More over, I wonder which parameter will be used to compare them... Shapes, standard deviation, skewedness and kurtosis?
Data that appear to follow a unimodal distribution can often be modelled as a mixture of one or two Gaussians. Likewise, data that appear to follow a bimodal distribution may best be modelled sometimes as a mixture of two or three. If you still have the raw data from which the histograms were created then you could use the facilities of sklearn to identify the 'best' mixed Gaussians for your data. There's code in http://www.astroml.org/book_figures/chapter4/fig_GMM_1D.html that shows how.

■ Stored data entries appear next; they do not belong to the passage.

Se 1.848 7.47 8.199
Se 5.544 7.454 8.206
Se 9.232 7.452 8.215
Se 12.914 7.463 8.208
Se 7.38 10.638 8.21
Se -3.713 10.669 8.207
Se -0.009 10.665 8.197
Se 3.691 10.654 8.204
Se 11.059 10.662 8.22
Se 5.55 13.84 8.196
Se -5.584 13.872 8.226
Se -1.868 13.862 8.206
Se 1.846 13.855 8.198
Se 9.203 13.859 8.215
Pt 3.648 0.012 9.526
Pt 7.368 0.001 9.513
Pt -1.824 3.187 9.47
Pt 1.846 3.212 9.495
Pt 5.53 3.198 9.514
Pt 9.233 3.189 9.516
Pt 12.94 3.187 9.499
Pt -3.69 6.392 9.498
Pt -0.001 6.401 9.493
Pt 3.69 6.401 9.507
Pt 7.385 6.386 9.514
Pt 11.08 6.386 9.515
Pt -1.857 9.6 9.5
Pt 1.838 9.598 9.504
Pt 5.531 9.582 9.512
Pt 9.223 9.583 9.521
Pt 12.911 9.596 9.516
Pt -3.717 12.8 9.513
Pt -0.009 12.796 9.499
Pt 3.694 12.786 9.502
Pt 7.376 12.77 9.518
Pt 11.044 12.799 9.536
Pt 1.859 15.984 9.501
Pt 5.577 15.973 9.483
Rh 9.222 15.982 9.496
Se 0.012 2.117 10.786
Se 3.673 2.143 10.816
Se 7.379 2.129 10.818
Se 11.094 2.123 10.808
Se 14.807 2.113 10.784
Se -1.838 5.321 10.791
Se 1.841 5.343 10.805
Se 5.532 5.329 10.814
Se 9.233 5.319 10.819
Se 12.936 5.316 10.806
Se -3.693 8.524 10.807
Se -0.01 8.532 10.801
Se 3.678 8.529 10.813
Se 7.375 8.515 10.818
Se 11.076 8.517 10.82
Se -5.547 11.723 10.825
Se -1.856 11.732 10.802
Se 1.837 11.73 10.803
Se 5.519 11.707 10.82
Se 9.214 11.71 10.83
Se -7.413 14.922 10.835
Se -3.71 14.927 10.819
Se 0.001 14.924 10.805
Se 3.711 14.917 10.8
Se 7.404 14.895 10.805

A slab (Pt24RhSe50, charge +2, net moment 1 μB), relaxed in HSE06:
75
Lattice="18.4601 0 0 -9.23 15.9869 0 0 0 19" pbc="T T F"
Se 9.172 13.797 8.149
Se 16.632 1.034 8.179
Se 1.843 1.068 8.239
Se 5.529 1.076 8.226
Se 9.234 1.057 8.216
Se 12.934 1.057 8.201
Se 0.024 4.281 8.173
Se 3.718 4.299 8.198
Se 7.4 4.257 8.198
Se 11.096 4.254 8.204
Se 14.781 4.27 8.19
Se 9.243 7.442 8.189
Se -1.847 7.481 8.203
Se 1.851 7.485 8.207
Se 5.543 7.457 8.203
Se 12.928 7.478 8.212
Se 7.365 10.609 8.177
Se -3.711 10.689 8.222
Se -0.012 10.67 8.222
Se 3.68 10.653 8.221
Se 11.057 10.665 8.196
Se 5.523 13.824 8.187
Se -5.575 13.884 8.225
Se -1.868 13.865 8.232
Se 1.84 13.85 8.222
Rh 9.246 15.879 9.412
Pt 3.674 0.025 9.548
Pt 7.378 0.014 9.532
Pt 11.087 0.002 9.52
Pt -1.818 3.174 9.458
Pt 1.87 3.229 9.489
Pt 5.549 3.221 9.514
Pt 9.244 3.196 9.511
Pt 12.945 3.192 9.504
Pt -3.688 6.4 9.507
Pt 0 6.408 9.497
Pt 3.696 6.421 9.518
Pt 7.392 6.391 9.501
Pt 11.086 6.39 9.507
Pt -1.865 9.608 9.521
Pt 1.829 9.604 9.533
Pt 5.526 9.582 9.518
Pt 9.219 9.574 9.491
Pt 12.901 9.615 9.519
Pt 7.36 12.735 9.484
Pt -3.721 12.816 9.541
Pt -0.016 12.801 9.532
Pt 3.683 12.786 9.529
Pt 11.034 12.798 9.512
Pt 5.564 15.963 9.485
Se 0.029 2.069 10.709
Se 11.095 2.139 10.819
Se 14.808 2.113 10.786
Se 3.697 2.174 10.826
Se 7.389 2.155 10.826
Se -1.84 5.309 10.789
Se 1.843 5.349 10.807
Se 9.237 5.331 10.811
Se 12.932 5.324 10.813
Se 5.543 5.351 10.821
Se -3.713 8.535 10.819
Se -0.025 8.529 10.825
Se 3.674 8.54 10.84
Se 7.381 8.521 10.811
Se 11.062 8.526 10.813
Se -5.568 11.746 10.837
Se -1.871 11.739 10.834
Se 1.827 11.738 10.841
Se 5.52 11.713 10.834
Se 9.207 11.7 10.812
Se -7.394 14.92 10.834
Se 0 14.941 10.831
Se 3.711 14.927 10.822
Se 7.422 14.87 10.765
Se -3.701 14.946 10.851

A slab (Pt24RhSe50, charge -1), relaxed in r2SCAN+rVV10:
75
Lattice="18.4222 0 0 -9.2111 15.9541 0 0 0 19" pbc="T T F"
Se 1.833 1.058 8.19
Se 5.533 1.07 8.177
Se 9.211 1.071 8.178
Se 12.89 1.07 8.176
Se 16.589 1.059 8.189
Se 0 4.245 8.18
Se 3.694 4.256 8.176
Se 7.372 4.256 8.189
Se 11.05 4.256 8.188
Se 14.73 4.256 8.176
Se -1.846 7.44 8.168
Se 1.847 7.44 8.169
Se 5.534 7.441 8.178
Se 9.211 7.442 8.189
Se 12.889 7.441 8.178
Se -3.691 10.635 8.168
Se 0 10.636 8.161
Se 3.691 10.635 8.168
Se 7.372 10.628 8.176
Se 11.051 10.628 8.176
Se -5.534 13.832 8.18
Se -1.844 13.833 8.169
Se 1.844 13.833 8.168
Se 5.535 13.832 8.179
Se 9.211 13.839 8.189
Rh 0 0.001 9.501
Pt 3.679 0 9.502
Pt 7.369 0 9.501
Pt 11.054 0 9.5
Pt 14.744 0 9.5
Pt -1.839 3.187 9.501
Pt 1.84 3.186 9.501
Pt 5.524 3.189 9.508
Pt 9.211 3.19 9.512
Pt 12.899 3.189 9.507
Pt -3.684 6.381 9.5
Pt 0 6.378 9.493
Pt 3.684 6.381 9.5
Pt 7.369 6.382 9.512
Pt 11.054 6.382 9.512
Pt -5.527 9.573 9.5
Pt -1.842 9.572 9.488
Pt 1.843 9.572 9.488
Pt 5.527 9.573 9.5
Pt 9.211 9.576 9.508
Pt -7.372 12.769 9.501
Pt -3.687 12.765 9.493
Pt 0 12.763 9.488
Pt 3.687 12.765 9.492
Pt 7.372 12.768 9.5
Se 0 2.118 10.813
Se 3.677 2.123 10.822
Se 7.367 2.121 10.832
Se 11.056 2.121 10.831
Se 14.745 2.122 10.821
Se -1.839 5.327 10.825
Se 1.839 5.327 10.825
Se 5.521 5.319 10.832
Se 9.211 5.318 10.839
Se 12.902 5.319 10.831
Se -3.677 8.513 10.822
Se 0 8.512 10.811
Se 3.678 8.513 10.822
Se 7.365 8.514 10.831
Se 11.058 8.514 10.832
Se -5.518 11.698 10.824
Se -1.839 11.698 10.812
Se 1.84 11.698 10.811
Se 5.518 11.698 10.823
Se 9.211 11.709 10.821
Se -7.379 14.896 10.813
Se -3.678 14.883 10.825
Se 0.001 14.882 10.822
Se 3.679 14.883 10.824
Se 7.379 14.896 10.812

A slab (Pt24RhSe50, charge -1), relaxed in HSE06:
75
Lattice="18.4601 0 0 -9.23 15.9869 0 0 0 19" pbc="T T F"
Se 1.839 1.062 8.209
Se 5.545 1.073 8.198
Se 9.23 1.075 8.201
Se 12.916 1.073 8.199
Se 16.621 1.062 8.209
Se 0 4.254 8.201
Se 3.702 4.265 8.197
Se 7.388 4.265 8.213
Se 11.073 4.265 8.213
Se 14.758 4.265 8.198
Se -1.851 7.456 8.188
Se 1.851 7.456 8.188
Se 5.546 7.456 8.201
Se 9.23 7.457 8.213
Se 12.914 7.456 8.2
Se 7.387 10.649 8.198
Se 11.073 10.649 8.198
Se -3.699 10.657 8.189
Se 0 10.658 8.18
Se 3.699 10.657 8.189
Se -5.546 13.86 8.201
Se -1.848 13.862 8.189
Se 1.848 13.862 8.189
Se 5.547 13.86 8.202
Se 9.23 13.864 8.21
Rh 0 0 9.5
Pt 3.686 0 9.5
Pt 7.384 0 9.5
Pt 11.077 0 9.501
Pt 14.774 0 9.501
Pt -1.843 3.193 9.5
Pt 1.843 3.193 9.499
Pt 5.535 3.196 9.508
Pt 9.23 3.197 9.514
Pt 12.925 3.196 9.509
Pt -3.692 6.394 9.5
Pt 0 6.392 9.49
Pt 3.692 6.394 9.499
Pt 7.384 6.395 9.514
Pt 11.076 6.395 9.514
Pt -5.538 9.593 9.5
Pt -1.846 9.592 9.485
Pt 1.846 9.592 9.486
Pt 5.538 9.593 9.5
Pt 9.23 9.595 9.509
Pt -7.387 12.795 9.5
Pt -3.695 12.791 9.491
Pt 0 12.79 9.486
Pt 3.695 12.791 9.492
Pt 7.387 12.794 9.501
Se 0 2.124 10.79
Se 3.684 2.127 10.798
Se 7.382 2.125 10.811
Se 11.078 2.125 10.811
Se 14.777 2.127 10.799
Se -1.842 5.339 10.801
Se 1.843 5.339 10.801
Se 5.531 5.331 10.811
Se 9.23 5.329 10.82
Se 12.929 5.331 10.811
Se -3.684 8.531 10.799
Se 0 8.53 10.787
Se 3.684 8.531 10.799
Se 7.379 8.531 10.811
Se 11.081 8.532 10.811
Se -5.528 11.722 10.802
Se -1.843 11.722 10.787
Se 1.843 11.722 10.788
Se 5.529 11.722 10.802
Se 9.23 11.733 10.799
Se -7.392 14.926 10.79
Se -3.686 14.914 10.802
Se 0 14.912 10.8
Se 3.686 14.914 10.803
Se 7.392 14.925 10.791

A slab (Pt24RhSe50, charge -2, net moment 1 μB), relaxed in r2SCAN+rVV10:
75
Lattice="18.4222 0 0 -9.2111 15.9541 0 0 0 19" pbc="T T F"
Se -3.674 10.646 8.147
Se -1.846 13.815 8.148
Se 1.831 1.059 8.188
Se 5.53 1.075 8.175
Se 9.213 1.065 8.172
Se 12.893 1.076 8.176
Se 16.591 1.058 8.189
Se 0.002 4.24 8.177
Se 3.696 4.254 8.183
Se 7.372 4.255 8.206
Se 11.05 4.256 8.204
Se 14.727 4.252 8.177
Se -1.842 7.439 8.155
Se 1.841 7.439 8.154
Se 5.532 7.443 8.19
Se 9.213 7.443 8.206
Se 12.893 7.442 8.177
Se -0.007 10.641 8.152
Se 3.685 10.643 8.152
Se 7.375 10.626 8.185
Se 11.045 10.627 8.178
Se -5.538 13.833 8.173
Se 1.847 13.828 8.155
Se 5.54 13.832 8.177
Se 9.21 13.837 8.189
Rh 0 0 9.503
Pt 3.679 0 9.498
Pt 7.37 0.005 9.496
Pt 11.053 0.003 9.497
Pt 14.744 0 9.5
Pt -1.839 3.186 9.501
Pt 1.84 3.186 9.504
Pt 5.526 3.186 9.516
Pt 9.211 3.178 9.522
Pt 12.899 3.188 9.515
Pt -3.685 6.381 9.499
Pt 0.002 6.378 9.485
Pt 3.681 6.385 9.505
Pt 7.365 6.384 9.523
Pt 11.063 6.388 9.522
Pt -5.527 9.571 9.499
Pt -1.85 9.569 9.477
Pt 1.855 9.565 9.479
Pt 5.522 9.575 9.506
Pt 9.215 9.576 9.518
Pt -7.371 12.768 9.5
Pt -3.688 12.764 9.482
Pt 0 12.77 9.477
Pt 3.69 12.763 9.485
Pt 7.373 12.768 9.505
Se -0.001 2.116 10.815
Se 3.675 2.118 10.825
Se 11.06 2.124 10.845
Se 14.749 2.12 10.825
Se -1.835 5.328 10.821
Se 1.833 5.327 10.826
Se 5.529 5.312 10.847
Se 9.209 5.323 10.848
Se 12.903 5.315 10.845
Se -3.679 8.51 10.817
Se 0.001 8.512 10.795
Se 3.685 8.508 10.832
Se 7.379 8.508 10.849
Se -5.514 11.701 10.819
Se -1.84 11.698 10.794
Se 1.84 11.697 10.795
Se 5.515 11.703 10.827
Se 9.214 11.712 10.828
Se -7.376 14.895 10.814
Se -3.678 14.879 10.816
Se 0.001 14.885 10.813
Se 3.679 14.88 10.82
Se 7.378 14.898 10.815
Se 7.365 2.136 10.851
Se 11.041 8.506 10.853

A slab (Pt24RhSe50, charge +1, net moment 2 μB), relaxed in rev-vdW-DF2:
75
Lattice="18.5935 0 0 -9.2967 16.1024 0 0 0 19" pbc="T T F"
Se 16.693 1.098 8.11
Se 1.792 1.08 8.215
Se 5.566 1.071 8.214
Se 9.297 1.067 8.215
Se 13.012 1.073 8.183
Se 0.006 4.293 8.196
Se 3.713 4.282 8.216
Se 7.433 4.287 8.216
Se 11.149 4.298 8.204
Se 14.873 4.299 8.182
Se -1.853 7.511 8.205
Se 1.859 7.511 8.209
Se 5.581 7.513 8.205
Se 9.3 7.521 8.215
Se 13.021 7.517 8.215
Se -3.727 10.738 8.198
Se -0.005 10.738 8.2
Se 3.722 10.738 8.21
Se 7.445 10.745 8.217
Se 11.152 10.746 8.214
Se -5.616 13.976 8.19
Se -1.866 13.961 8.198
Se 1.867 13.951 8.206
Se 5.584 13.95 8.198
Se 9.257 14.008 8.215
Pt 3.667 0.017 9.522
Pt 7.429 -0.002 9.536
Pt 14.891 0 9.503
Rh 18.459 0.075 9.507
Pt -1.852 3.207 9.501
Pt 5.572 3.213 9.546
Pt 9.297 3.217 9.537
Pt 13.022 3.217 9.509
Pt -3.708 6.429 9.531
Pt 0.007 6.438 9.54
Pt 3.72 6.437 9.533
Pt 7.439 6.44 9.534
Pt 11.159 6.442 9.537
Pt -5.58 9.669 9.537
Pt -1.865 9.666 9.527
Pt 1.856 9.663 9.528
Pt 5.582 9.662 9.534
Pt 9.3 9.67 9.546
Pt -3.745 12.897 9.508
Pt -0.007 12.885 9.527
Pt 3.725 12.878 9.541
Pt 11.116 12.916 9.523
Pt 1.876 16.099 9.531
Pt 1.841 3.216 9.553
Pt 7.432 12.898 9.555
Se 14.892 2.138 10.84
Se -5.601 11.83 10.841
Se -1.883 11.823 10.842
Se -3.749 15.038 10.841
Se -7.526 15.079 10.817
Se 3.703 2.146 10.871
Se 7.438 2.145 10.866
Se 11.172 2.147 10.853
Se -0.011 2.154 10.887
Se -1.848 5.354 10.858
Se 1.866 5.377 10.873
Se 5.578 5.368 10.863
Se 9.299 5.366 10.862
Se 13.023 5.354 10.852
Se -3.719 8.584 10.856
Se -0.006 8.595 10.856
Se 3.717 8.589 10.854
Se 7.437 8.587 10.864
Se 11.158 8.588 10.866
Se 1.85 11.811 10.856
Se 5.572 11.798 10.875
Se 9.29 11.821 10.872
Se 0.003 15.031 10.856
Se 3.737 15.027 10.859
Se 7.426 15.033 10.89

Once you have such a model then you can use the technique shown in that code to generate pseudo-random samples.
I see that the code is:
gmm = GMM(3, n_iter=1)
gmm.means_ = np.array([[-1], [0], [3]])
gmm.covars_ = np.array([[1.5], [1], [0.5]]) ** 2
gmm.weights_ = np.array([0.3, 0.5, 0.2])
Thus it requires a statement of the number of Gaussians in the mixture, with their means, their covariance matrix and a set of weights, which is presumably the relative number of times each of the Gaussians is sampled.
The idea is to call GMM multiple times, once parameters have been set as above, with from one to (say) four Gaussians in the mixture, and then compare the measures of quality available for these models, given the sample, known as aic and bic in order to make a judgement about the best number.